# WHAT YOU ARE ASKED TO DO
Please take the lines from the one holding "Within HSE06, ScIn5N6" through the one holding "BaLaCuS2Se in Cmcm" in the data below and copy them exactly.

# EXERCISE DATA
* * * * *
Simulation summary

Within HSE06, ScIn5N6 in P3m1 is found to have a theoretical smallest valence-to-conduction band gap at the same k-point of 1.217 eV and a hole effective mass (harmonic mean over directions) of 0.398 m0.
SrGe2Br3Cl3 in Cm was studied in r2SCAN+rVV10, where its cell volume per atom equals 29.0 Å3/atom.
Within PET-OMat-S (machine-learned potential), RuCo2Ag in P3m1 (at 6 GPa) is found to have a cell volume per atom of 13.0 Å3/atom.
NiAg2SnTe4 in I-42m was studied in SevenNet-l3i5 (machine-learned potential), where its lowest Γ-point phonon frequency excluding acoustic modes (imaginary reported as negative) equals 26.03 cm-1.
W2GaC in R3m was studied in MACE-MPA-0 (machine-learned potential), where its K0 equals 201 GPa.
BaLaCuS2Se in Cmcm was studied in r2SCAN+D4, where its hole effective mass (harmonic mean over directions) equals 0.785 m0.
Within r2SCAN+D3(BJ)-ATM, B-V2O5 in C2/c (+1.5% biaxial strain in the (010) plane) is found to have a cell volume per atom of 10.3 Å3/atom. As measured, unstrained V2O5 (Pmmn) has a volume of 12.91 Å³/atom (diffraction).
Within HSE06, GaAl2P3 in I-4m2 (at 1 GPa) is found to have a theoretical E_gap of 2.27 eV.
Within SevenNet-0 (machine-learned potential), LuHfNbO6 in P-31c is found to have a G_VRH of 67.00 GPa, an E_Hill of 174.6 GPa, a C11 of 276.9 GPa, a C12 of 136.0 GPa, a C13 of 104.9 GPa and a C33 of 157.3 GPa.
Within r2SCAN, Cu4SnSiS6 in Cm (-3.6% biaxial strain in the (001) plane) (remark: without LO-TO splitting) is found to have a highest-frequency Γ mode without LO–TO splitting of 552 cm-1.
Within HSE06, Hf2CrN in P-3m1 is found to have an electronic DOS in a window of about ±0.4 eV centered on the Fermi energy of 0.398 states/eV per atom and a maximum site-projected spin moment of 4.118 μ_B.
Within HSE06, FeNi2Te4 in C2/m (at 10 GPa) is found to have a theoretical E_gap of 0.00 eV.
* * * * *
# REPLY
Within HSE06, ScIn5N6 in P3m1 is found to have a theoretical smallest valence-to-conduction band gap at the same k-point of 1.217 eV and a hole effective mass (harmonic mean over directions) of 0.398 m0.
SrGe2Br3Cl3 in Cm was studied in r2SCAN+rVV10, where its cell volume per atom equals 29.0 Å3/atom.
Within PET-OMat-S (machine-learned potential), RuCo2Ag in P3m1 (at 6 GPa) is found to have a cell volume per atom of 13.0 Å3/atom.
NiAg2SnTe4 in I-42m was studied in SevenNet-l3i5 (machine-learned potential), where its lowest Γ-point phonon frequency excluding acoustic modes (imaginary reported as negative) equals 26.03 cm-1.
W2GaC in R3m was studied in MACE-MPA-0 (machine-learned potential), where its K0 equals 201 GPa.
BaLaCuS2Se in Cmcm was studied in r2SCAN+D4, where its hole effective mass (harmonic mean over directions) equals 0.785 m0.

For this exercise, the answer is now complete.